Newsweek only has 44,000 digital subscribers for its tablet edition today, compared to a print circulation of 1.5 million. And other digital-only publications have had a hard time attracting enough readers to get advertisers to come aboard.
“No one is waiting for another online news option,” said Audrey Siegel, president of TargetCast tcm.
Shetty, the new CEO of Newsweek Daily Beast Co., acknowledged that advertising wouldn’t be a huge part of the business for the first year.
“This is not a thing that, at least in year one, is overly dependent on advertising,” he said in an interview. “Longer term, we’ll have an interesting proposition. Let’s take an iconic brand that’s not an upstart. You take that meaning and port it over to a form factor that’s unencumbered by the print legacy. It’s really interesting to think about what we can do.”
As an iconic news brand that’s going digital-only, Newsweek may be a first, so look for there to be plenty of tweaking. Since Brown killed off Newsweek.com, Newsweek’s digital content has existed as a channel on The Daily Beast. Now Shetty and Tina Brown with her team must figure out how to give away enough content to lure subscribers and keep writers interested in writing for a sliver of an audience without undermining its pay model.
Shetty said there are discussions about making the cover story freely available, but how much other content to give away is still undecided. Then there’s the question of whether the product itself should continue in the same format as the print edition, balancing the need to adapt to mobile readers’ demands with the need to keep it in a familiar form.

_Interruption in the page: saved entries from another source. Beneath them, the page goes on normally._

Simulation summary

DFT (PBEsol) predicts that monoclinic AgRh3Ni3Pt2 (Cm) has a volume per atom of 13.3 Å³/atom.
DFT-LDA gives monoclinic LaBi3In4O12 (Pm) a volume per atom of 13.6 Å³/atom.
MACE-MPA-0 (machine-learned potential) predicts that cubic Mn2IrAl (F-43m) has a volume per atom of 13.3 Å³/atom.
rMS-RPBEl gives IrAl3 (P63/mmc) a volume per atom of 15.5 Å³/atom.
r²SCAN+rVV10 gives monoclinic W2Te3S (Cm) a volume per atom of 24.0 Å³/atom.
r2SCAN meta-GGA predicts that monoclinic In2Sn2BiSb (Pm) has a volume per atom of 30.1 Å³/atom.
mBEEF predicts that Ag12Sn2BiSb (I4/mmm) has a volume per atom of 19.2 Å³/atom.
MACE-MPA-0 (machine-learned potential) predicts that FePd4 (I4/m) has a volume per atom of 14.9 Å³/atom.
DFT (PBEsol) gives orthorhombic CaIrO3 (Cmcm) a volume per atom of 11.1 Å³/atom. In the lab, CaIrO3 (Cmcm) shows a volume of 11.31 Å³/atom (293 K, diffraction).
B3PW91 gives cubic Sr6ZrO8 (Fm-3m) a volume per atom of 17.5 Å³/atom.
r²SCAN+rVV10 predicts that monoclinic Fe8Co2Si (C2/m) has a volume per atom of 11.3 Å³/atom.
Stillinger-Weber (force field) predicts that orthorhombic Zn3SSeTe (Imm2) has a volume per atom of 23.8 Å³/atom.
r2SCAN meta-GGA gives triclinic Ti3V3Pb2O (P1) a volume per atom of 15.5 Å³/atom.
BEEF-vdW predicts that orthorhombic TiNb2Ni3Cu3Al3 (Imm2) has a volume per atom of 13.7 Å³/atom.
MACE-MPA-0 (machine-learned potential) predicts that rhombohedral PdNi2Sn4 (R-3m) has a volume per atom of 19.8 Å³/atom.
r2SCAN meta-GGA gives triclinic Ni4Al2Si5Ge (P1) a volume per atom of 13.1 Å³/atom.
Computed values

Task: estimate the EAM (force field) result for PdAg [P21/m].
Answer: modulus of rigidity (Hill average) 38.55 GPa, Hill-averaged Young's modulus 106.0 GPa, Poisson's ratio from the Hill-averaged bulk and shear moduli 0.374, speed of sound (longitudinal, polycrystalline) 4.126 km/s, polycrystalline shear wave velocity 1.850 km/s and Debye temperature derived from elastic moduli 247.6 K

Calculated properties

We ran r2SCAN on Y3Mg3Ag2Au (P-62m) and found that its unscreened plasma energy of free electrons is 3.77 eV, its least unscreened plasma energy over polarisations is 3.04 eV, its lowest plasmon is 5.02 eV, its plasmonic quality −ε1/ε2 at 633 nm is 0.57, its sunlight absorbed by an opaque piece is 34 % and its daylight through a 10 nm film is 32 %. We ran r2SCAN on EuB2H6 (C2/m) and found that its mean Bader basin volume (Eu) is 19.1 Å³, its mean Bader basin volume (B) is 5.4 Å³ and its mean Bader basin volume (H) is 7.8 Å³.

Simulation summary

We ran hybrid DFT (HSE06) on the Sb–vacancy pair moving on the Si sublattice in Si (path: the lowest for long-range travel, charge -1) (remark: a rival form or path lies close; the same calculation in r2SCAN missed its lab check) and found that its migration volume ΔV$_m$ = ∂E$_m$/∂P is -2.9 Å³, its biaxial strain sensitivity of the activation energy for migration, (001) plane, tension positive, signed minimum over orientations is -130 meV/%, its rate of change of the diffusion barrier with equibiaxial tensile strain in the (001) plane, highest value over orientations is 98 meV/%, its lower limit over orientations of the slope of hopping barrier versus tensile strain, uniaxial loading along [110] is -61 meV/% and its upper limit over orientations of the slope of hopping barrier versus tensile strain, uniaxial loading along [110] is 50 meV/%. When migration of the In interstitial in monoclinic ZrO$_2$ (path: the lowest for long-range travel within one plane, charge +3) is calculated with hybrid DFT (HSE06) (remark: a rival form or path lies close; not checked against measurements), the migration volume ΔV$_m$ = ∂E$_m$/∂P is 10.2 Å³, the ∂E$_m$/∂ε$_{biax}$ in the (001) plane, tensile strain positive is -59 meV/% and the strain derivative of the migration barrier for uniaxial stress along [100] (tensile strain positive) is -52 meV/%.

DFT results

Within r2SCAN, the cesium lithium cerium oxide CsLiCeO3 (space group Cmcm, #63) is found to have a magnitude of e²qQ/h at the Li site of 0.139 MHz, a highest Li NQR frequency of 0.076 MHz, a principal component of the electric field gradient at the cerium site of 25.0 ×10²¹ V/m² and an electric field gradient asymmetry η at the cerium nucleus of 0.64.
Within r2SCAN, the Ni-Rh compound Ni2Rh (space group C2/c, #15) is found to have a mean Bader basin volume V_Bader of Ni of 10.6 Å³ and a mean Bader basin volume V_Bader of Rh of 14.4 Å³.
Within r2SCAN, the Ca-Ag-Ga compound Ca2AgGa7 (space group P-4m2, #115) is found to have an average volume per atom of 19.8 Å³ per atom.
V4Ru5In (space group P4/mmm) was studied in r2SCAN (remark: metallic, and in good metals electrons carry most of the heat), where its bulk/shear modulus ratio equals 2.38, its vl equals 6.00 km s⁻¹, its transverse acoustic velocity equals 3.11 km s⁻¹, its mean sound velocity vm equals 3.49 km s⁻¹, its TD equals 430 K and its glass limit of κ_lat equals 1.2 W/m·K.
Within r2SCAN, the lutetium indium fluoride LuInF6 (space group Fm-3m, #225) is found to have a conduction-band effective mass of 0.61 m0.
Within r2SCAN, the Hf-Ti-In compound Hf9TiIn2 (space group P4/mmm, #123) is found to have an unscreened free-carrier plasma energy ħω_p of 2.37 eV, a minimum unscreened plasma energy over polarizations of 2.15 eV, a lowest plasmon energy ħω_pl of 17.02 eV, a plasmonic figure of merit −ε′/ε″ at 633 nm of 0.29, an αs (opaque sample) of 38 % and a visible light transmittance of a 10 nm film of 23 %.
Within r2SCAN+U, Sr2W3O10 (space group C2/m) is found to have a magnetization M of 0.00 μ_B/atom.
Within r2SCAN, the hafnium nickel nitride Hf6Ni2N (space group C2/m, #12) is found to have an E_f of -0.70 eV atom⁻¹.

DFT results

We ran DFT (PBEsol) on kagome FeSn (space group P6/mmm) (remark: not the ground state) and found that its computed band gap is 0.0 eV. In experiments on it, the band gap is 0 eV (metallic, no gap).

Simulation summary

CdSnHg2Se4 (010) in Pmn2_1, film thickness 15.0 Å by HSE12s (remark: doubtful: the k-mesh, or the interpolation on it, may be too coarse) => electron affinity χ 3.43 eV
NaAlP2Se6, Al(Na) (q = 0) in a sheet, supercell of 40 atoms by DFT (PBEsol) => electron affinity χ 4.19 eV
Y2Se3 in R-3c, (10-11) surface, 5.9 Å film by r2SCAN meta-GGA => electron affinity χ 3.63 eV
Pb4SSe2Te (001) in C2/m, film thickness 7.1 Å by HSE06@PBE (remark: doubtful: the cell's symmetry or starting geometry may have kept it from a lower structure) => electron affinity χ 4.69 eV
SrPtH4 (001) in Immm, film thickness 10.5 Å by HSEsol => electron affinity χ 3.97 eV
BaPdO3 in C2/m, (010) surface, 8.4 Å film by HISS => electron affinity χ 3.46 eV
RbGaP (010) in C2/m, film thickness 5.9 Å by DFT (PBEsol) => electron affinity χ 2.49 eV
Be2Zn3SSe4 (100) in I-4m2, film thickness 5.7 Å by HSE06 hybrid DFT => electron affinity χ 3.64 eV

GaAs (gallium(III) arsenide), diffusion of gallium-site germanium via gallium vacancies, zinc-blende, charge state -2
functional: RPA+ on r2SCAN's orbitals
remark: r2SCAN's gap at that k-point is only 0.18 eV in one structure, and the RPA is unsure at small gaps; r2SCAN's own value at that k-point differs by 0.34 eV from that with the cell's usual sampling, so the defect's levels disperse or its state differs; this method missed its lab check
ΔEm for three-dimensional migration: 2.38 eV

DFT results

When alpha-copper indium diselenide (on the r2SCAN structure) is calculated with HISS, the calculated minimum direct energy gap is 1.16 eV. Experimentally, CuInSe2 (I-42d) has a band gap of 1.0 eV.

We ran B3LYP on Na3VB6O13 in P212121 (on the r2SCAN structure) (remark: it relaxed far from the starting structure) and found that its calculated band gap is 5.4 eV.

We ran RPBE on Mn2SiO4 (manganese orthosilicate) in Pnma and found that its elastic modulus C33 is 51.5 GPa, its elastic modulus C44 is 21.0 GPa and its elastic modulus C66 is 31.8 GPa.

We ran PBE0 on Sr2SnS3F2 in Pnma and found that its a is 5.965 Å, its lattice parameter b is 18.947 Å and its length of lattice vector c is 5.985 Å. As measured, it has a = 5.936, b = 18.842, c = 5.949 Å (diffraction, on the paper's own axes).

According to PET-MAD-S 1.6 (machine-learned potential), CdAg₂SiS₄ [I4̄2m] has a second-order elastic constant C44 of 21.18 GPa, a Hill-averaged Poisson ratio of 0.372, a vL (polycrystal) of 4.271 km/s, a transverse wave speed cT in a polycrystalline solid of 1.930 km/s and a Debye temperature (elastic) of 230.2 K.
DFT results

Br₃I₃Li₂Te (space group Cm, #8) by MACE-MPA-0+D3(BJ) (machine-learned potential) -> G_VRH 6.93 GPa, Hill-averaged Young's modulus 17.61 GPa, highest Gamma-point phonon wavenumber of the calculated cell 266.3 cm-1, E_mix (ref. Li₂TeI₆ and Li₂TeBr₆, both P3̄1m) 5.911 meV per atom, VRH Poisson's ratio 0.271
La2AuO2 (space group I4/mmm) by MACE-MPA-0 (machine-learned potential) -> G_VRH 33.03 GPa, Hill-averaged Young's modulus 85.89 GPa, elastic modulus C11 136.8 GPa, elastic modulus C12 53.56 GPa, elastic modulus C13 42.83 GPa, elastic modulus C33 101.6 GPa
AuI₂Li₄N (space group Immm, #71) by PET-MAD-S 1.6 (machine-learned potential) -> G_VRH 14.87 GPa, Hill-averaged Young's modulus 38.13 GPa, VRH Poisson's ratio 0.282, aggregate compressional wave velocity VP 3.200 km/s, polycrystalline transverse sound velocity 1.762 km/s, Debye characteristic temperature from elastic data 210.8 K
Al₆As₄PSb (space group P3m1, #156) by PET-OMAD-S (machine-learned potential) -> G_VRH 32.56 GPa, Hill-averaged Young's modulus 83.96 GPa, elastic modulus C11 110.8 GPa, elastic modulus C12 48.94 GPa, elastic modulus C13 36.40 GPa, elastic modulus C33 132.8 GPa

Computed values

compound, method, result
MoTeS on HgI2, r2SCAN+rVV10 with HSE06 band edges, conduction band offset E_c(MoTeS) − E_c(HgI2) -0.851 eV
bilayer with PtSSe on top of PdS2, r2SCAN+rVV10 with HSE06 band edges, conduction band offset E_c(PtSSe) − E_c(PdS2) 0.120 eV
Computed values

| formula | symmetry | theory | remark | mixing energy relative to SrTiO3 and BaTiO3 in the I4/mcm structure [meV/atom] |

“There are going to be lots of pivots as we move through this," he said. "The great news is, we don’t have to slavishly adhere to the print format. But there’s wisdom in making it recognizable."
Newsweek still has some value in print, if not domestically, then overseas: It publishes five international editions, including Japan, Korea and Poland, and those will continue to publish. Shetty said he didn’t think killing off the U.S. print edition would affect those operations, and that Newsweek was in talks to do more global editions.
“I’m not sure to which extent the Japanese edition will care about what’s happening in the United States,” he said. “Print is in a very different arc in different parts of the world.”